Tuesday, April 10, 2007

REAL ESTATE - Sector Update April 10, 07

Recently, the EGoM came up with new SEZ regulations which will have serious repercussions for the developers of these SEZs. The rulings are majorly due to the concerns raised by various factions on the land acquisition by SEZs and rehabilitation of the displaced residents. Moreover,
the government too was under pressure after what happened at Nandigram, West Bengal. The three major points that came out of the meeting are:
1. Fixing the ceiling on land area of an SEZ at 5,000 hectares.
2. Increasing the processing area from 35% to 50% of the total area under the SEZ.
3. State Government's role in land acquisition to be minimized.

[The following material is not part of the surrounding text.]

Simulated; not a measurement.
{"material": "amorphous Al₀.₆Si₀.₄O₁.₇ on Si", "family": "amorphous insulators on silicon, germanium and other cubic channels", "design": {"channel": "Si", "host": "Al", "guest": "Si", "share": 0.4, "nitrogen": 0}, "what": "one periodic stack of amorphous Al₀.₆Si₀.₄O₁.₇ and Si(001), with two interfaces", "formula": "Al30O101Si108", "method": "A stack is periodic, with two abrupt interfaces on Si(001), and has no native oxide, interlayer, hydrogen or fixed charge. The insulator has just enough extra anions to take the electrons of the faces' cut bonds. The insulator was melted and quenched between the faces by the learned potential PET-MAD, with every mass set to 25 u, under restraints that keep the channel whole, its back bonds free of anions, the anions apart and the film unpolarised. Then r²SCAN relaxed it for up to about eight steps at one k-point, with the channel's inner planes held, and lined up the two sides by the potentials at their atoms. The insulator's edges are medians over 6 cells of the glass alone, which PET-MAD quenched and r²SCAN relaxed. They are from PBE0 with 1/ε∞ of exact exchange, in one snapshot of PET-MAD's zero-point and 300 K vibrations. The channel's edges are HSE06's at r²SCAN's lattice, with the valence edge raised as spin–orbit coupling raises r²SCAN's. The code is our DFT code, but for the channel's lattice and spin–orbit shift and the glass's ε∞, which are VASP's.", "check_against_measurements": {"summary": "This method failed its check, against internal photoemission from one group on 12 channels and photoemission from seven groups on silicon. Between channels, a change in the insulator's conduction edge over the channel's valence edge was 0.68 eV off (root mean square), where 0.5 was allowed and predicting no change gives 0.70. A change of insulator was 0.69 eV off for electrons, against 0.64, and 0.87 for holes, against 0.92. Without silica, both were about twice as far off as predicting no change. Against internal photoemission, the conduction edges of insulators other than silica lay 0.5 eV too low on silicon, on average, and 0.5 eV too high on germanium. Barriers for holes were 0.7 eV too high on average, and Al₂O₃'s and HfO₂'s on silicon 0.9 to 2.3 eV too high. Nine of the alloy channels weren't compared, SiGe among them. The channel's gap, which the barrier for electrons subtracts, is unchecked, as are the density, the permittivity and the bonds.", "properties": {}}, "caveats": ["The potential feels no long-range field, and it sets where the ions near the interface end up, and so the interface's dipole. Melting eight pairs again in r²SCAN moved their mean barriers by up to 0.7 eV, and the standard errors leave that out.", "A stack has a gap if r²SCAN gives it over 0.3 eV at its one k-point. The others are averaged in, and the mean is unsound if they are the majority.", "By our own rule, a cell is partly crystallised if its cations' strongest Bragg peak is over half a perfect crystal's. Glassy ones have 0.15 to 0.4 of it, and some lie between.", "The hybrid's gaps of these glasses can miss those of real films by about 2 eV either way. Silica's is 9.9 eV against a measured 8.9 (Afanas'ev and Stesmans, 2000)."], "why_null": "On silicon, melts by this potential put the conduction edges of Al₂O₃, AlN and ZrO₂ 0.9 to 1.7 eV below those from internal photoemission, so such melts' barriers are left null where the cations are mostly Al or mostly Zr.", "against_photoemission": "This very pair wasn't compared. In the check's Al₂O₃ on Si, the insulator's conduction edge over the channel's valence edge is 1.37 eV below the median of 4 series of measurements (whose values span 0.6 eV), and the barrier for holes is 1.87 eV above the median of 6 series of measurements (whose values span 1.0 eV). This design may miss by another amount.", "this_stack": {"electron_barrier_ev": null, "hole_barrier_ev": null, "r2scan_gap_at_one_k_point_ev": 0.669}, "mean_of_all_stacks": {"electron_barrier_ev": null, "hole_barrier_ev": null, "percent_with_a_gap": 90.0}, "partly_crystallised": false, "strongest_bragg_peak_of_the_cations": 0.284, "mean_atom_of_the_channel_faces": {"bonds_to_insulator_anions": 1.938, "bonds_to_insulator_cations": 0.0, "bonds_along_the_face": 0.0, "share_with_under_four_bonds": 0.062}, "largest_force_left_ev_angstrom": 0.085, "quench_ps": 13.8, "structure_from_learned_potential": {"lattice_angstrom": [[10.88, 0.0, 0.0], [0.0, 10.88, 0.0], [0.0, 0.0, 31.706]], "sites_fractional": [["Si", 0.0293, 0.0402, 0.4281], ["Si", 0.247, 0.2394, 0.4285], ["Si", 0.9718, 0.4699, 0.4149], ["Si", 0.2631, 0.7759, 0.4295], ["Si", 0.4751, 0.9815, 0.4294], ["Si", 0.7731, 0.268, 0.4305], ["Si", 0.5312, 0.5299, 0.4336], ["Si", 0.7446, 0.7308, 0.424], ["Si", 0.1382, 0.3756, 0.3848], ["Si", 0.3787, 0.1255, 0.3848], ["Si", 0.1257, 0.8837, 0.3867], ["Si", 0.3783, 0.629, 0.3905], ["Si", 0.6252, 0.3768, 0.3897], ["Si", 0.8782, 0.1316, 0.386], ["Si", 0.6273, 0.8795, 0.3879], ["Si", 0.8755, 0.6258, 0.3794], ["Si", 0.0029, 0.2534, 0.3425], ["Si", 0.2509, 0.003, 0.3424], ["Si", 0.0062, 0.7562, 0.3426], ["Si", 0.2573, 0.5081, 0.3441], ["Si", 0.504, 0.2533, 0.3443], ["Si", 0.7521, 0.0028, 0.3443], ["Si", 0.5018, 0.7515, 0.3446], ["Si", 0.7453, 0.494, 0.3419], ["Si", 0.125, 0.125, 0.3002], ["Si", 0.375, 0.375, 0.3002], ["Si", 0.125, 0.625, 0.3002], ["Si", 0.375, 0.875, 0.3002], ["Si", 0.625, 0.125, 0.3002], ["Si", 0.875, 0.375, 0.3002], ["Si", 0.625, 0.625, 0.3002], ["Si", 0.875, 0.875, 0.3002], ["Si", 0.0, 0.0, 0.2574], ["Si", 0.25, 0.25, 0.2574], ["Si", 0.0, 0.5, 0.2574], ["Si", 0.25, 0.75, 0.2574], ["Si", 0.5, 0.0, 0.2574], ["Si", 0.75, 0.25, 0.2574], ["Si", 0.5, 0.5, 0.2574], ["Si", 0.75, 0.75, 0.2574], ["Si", 0.125, 0.375, 0.2145], ["Si", 0.375, 0.125, 0.2145], ["Si", 0.125, 0.875, 0.2145], ["Si", 0.375, 0.625, 0.2145], ["Si", 0.625, 0.375, 0.2145], ["Si", 0.875, 0.125, 0.2145], ["Si", 0.625, 0.875, 0.2145], ["Si", 0.875, 0.625, 0.2145], ["Si", 0.0, 0.25, 0.1716], ["Si", 0.25, 0.0, 0.1716], ["Si", 0.0, 0.75, 0.1716], ["Si", 0.25, 0.5, 0.1716], ["Si", 0.5, 0.25, 0.1716], ["Si", 0.75, 0.0, 0.1716], ["Si", 0.5, 0.75, 0.1716], ["Si", 0.75, 0.5, 0.1716], ["Si", 0.125, 0.125, 0.1287], ["Si", 0.375, 0.375, 0.1287], ["Si", 0.125, 0.625, 0.1287], ["Si", 0.375, 0.875, 0.1287], ["Si", 0.625, 0.125, 0.1287], ["Si", 0.875, 0.375, 0.1287], ["Si", 0.625, 0.625, 0.1287], ["Si", 0.875, 0.875, 0.1287], ["Si", 0.996, 0.0011, 0.085], ["Si", 0.2595, 0.2414, 0.0862], ["Si", 0.0025, 0.4947, 0.0885], ["Si", 0.2514, 0.751, 0.0836], ["Si", 0.5035, 0.993, 0.0836], ["Si", 0.7476, 0.2559, 0.0857], ["Si", 0.4978, 0.5, 0.0836], ["Si", 0.7508, 0.7521, 0.0843], ["Si", 0.1343, 0.3741, 0.0482], ["Si", 0.3684, 0.1056, 0.0403], ["Si", 0.1165, 0.8719, 0.0417], ["Si", 0.3787, 0.6285, 0.0378], ["Si", 0.6223, 0.373, 0.0402], ["Si", 0.8754, 0.1365, 0.043], ["Si", 0.6387, 0.8837, 0.0367], ["Si", 0.8729, 0.6101, 0.0468], ["Si", 0.0292, 0.2391, 0.0044], ["Si", 0.2097, 0.0098, 0.9935], ["Si", 0.008, 0.7169, 0.005], ["Si", 0.2196, 0.5188, 0.0019], ["Si", 0.5094, 0.2221, 0.0024], ["Si", 0.7414, 0.0488, 0.9936], ["Si", 0.5356, 0.7312, 0.997], ["Si", 0.7396, 0.5136, 0.9978], ["O", 0.9241, 0.4735, 0.7774], ["O", 0.4322, 0.3, 0.6282], ["Al", 0.6596, 0.9588, 0.7493], ["Al", 0.3047, 0.1389, 0.7409], ["Al", 0.6331, 0.5538, 0.6172], ["O", 0.9795, 0.0182, 0.4762], ["O", 0.8412, 0.811, 0.6816], ["Al", 0.7387, 0.7741, 0.6419], ["O", 0.9093, 0.7058, 0.7721], ["Al", 0.9919, 0.8546, 0.661], ["Si", 0.4516, 0.6734, 0.8253], ["O", 0.5985, 0.7001, 0.6483], ["O", 0.3461, 0.7662, 0.5295], ["O", 0.6403, 0.6332, 0.4381], ["Al", 0.2897, 0.3643, 0.7715], ["O", 0.1392, 0.7256, 0.9011], ["O", 0.0792, 0.024, 0.7896], ["O", 0.1977, 0.9314, 0.8557], ["O", 0.5426, 0.0699, 0.6391], ["Al", 0.4976, 0.9793, 0.685], ["O", 0.7889, 0.647, 0.6118], ["Al", 0.8098, 0.0996, 0.7994], ["Al", 0.3621, 0.2812, 0.5205], ["Si", 0.1616, 0.5199, 0.7048], ["O", 0.2202, 0.9465, 0.9477], ["O", 0.2321, 0.4336, 0.9547], ["Al", 0.8696, 0.5414, 0.6437], ["O", 0.7965, 0.4797, 0.9526], ["Si", 0.8658, 0.7527, 0.5125], ["O", 0.7573, 0.8278, 0.5341], ["O", 0.2935, 0.4767, 0.7296], ["O", 0.8159, 0.9633, 0.7676], ["O", 0.3454, 0.6018, 0.8004], ["O", 0.0638, 0.6144, 0.8303], ["O", 0.9025, 0.6668, 0.8906], ["O", 0.7266, 0.9135, 0.6112], ["O", 0.3469, 0.7318, 0.6116], ["O", 0.9289, 0.577, 0.6922], ["O", 0.6931, 0.5522, 0.7318], ["O", 0.8156, 0.0595, 0.9499], ["O", 0.5017, 0.4904, 0.4807], ["Al", 0.3263, 0.6338, 0.7485], ["O", 0.6491, 0.0422, 0.5454], ["Al", 0.1788, 0.7133, 0.6235], ["O", 0.6488, 0.1204, 0.7718], ["O", 0.2366, 0.1654, 0.8382], ["O", 0.6284, 0.5018, 0.5662], ["Al", 0.3895, 0.3878, 0.9318], ["O", 0.6579, 0.6175, 0.8974], ["O", 0.473, 0.6547, 0.7215], ["Al", 0.495, 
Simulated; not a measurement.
{"film": "amorphous In–Ga–Sn oxide (In:Ga:Sn = 4:1:1)", "defect": "one added H", "series": "Added H atoms in amorphous In–Ga–Sn oxide (In:Ga:Sn = 4:1:1), from site to site", "method": "Plane-wave PAW DFT in our DFT code, at the one k-point (¼, ¼, ¼) and at the film's own fixed lattice. r²SCAN found the structures, with the middle of a smooth cutoff at 330 eV in the searches and then at 540 eV. HSE06, DD-PBE0 and HISS are single points at those structures, at 510 eV. DD-PBE0 has 1/ε∞ = 0.254 of exact exchange, by the film's calculated ε∞, and HISS is a double range-separated hybrid. An even number of electrons was relaxed without spin, and then tested for a lower magnetic state in r²SCAN, but in the hybrids only at saddles with a narrow gap. \"HSE06, relaxed\" is no single point, but has each structure converged again in HSE06. At each charge DFT relaxed starting structures about the site, and for a full shell that stayed there a learned potential proposed more. The lowest form at the site was taken, which needn't be the lowest in the cell. Where hops were searched, it then settled, step by step, into any lower minimum that it reaches, with its electrons kept, over less than 0.2 eV or before any hop, and values are for the settled form unless they say otherwise. H was searched throughout one sphere, of radius 3.5 Å about an O, so its forms lie at different places. At +1 it's a hydroxyl. At −1 it was searched as H⁻ on metal, and separately as a hydroxyl beside two electrons that metals trap, and a level takes the lower of those in each method unless it says otherwise. That second search mostly began by drawing two metals together as the O between them made way, or by making room for a lone pair on any Sn, Sb or Ge. It had no learned potential, hops or settling, so how fast its form arises is unknown, and charge 0 wasn't started from it. A hop moves an O or H by over 1.5 Å to another site, or changes what an H is bonded to. It keeps any trapped electrons all the way, and in r²SCAN has a barrier back of at least 0.15 eV. Its barrier is r²SCAN's highest saddle over the start, with no zero-point energy or correction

We believe that fixing of the land ceiling to 5,000 hectares will affect developers with large SEZ projects. We believe that the developers will now split there SEZs into parts to overcome this ceiling. Hence, the final impact of this is to be seen. For instance, Reliance Industries may build
5 SEZs at Jhajjar, Haryana with one multi-product SEZ of 5,000 hectares and 4 smaller SEZs on the rest 5,000 hectares.
Moreover, the increase in processing area from 35% to 50% of the SEZ area is a big negative for all the SEZ developers as most of the money was to be made form the residential and commercial side of the play. The scope of this has now been reduced. This will force many developers to rework there plans from scratch. This will be a negative for developers like Mahindra Gesco, Indiabulls, DLF, Unitech, Omaxe, Peninsula Land, Anant Raj Industries and D S Kulkarni Developers.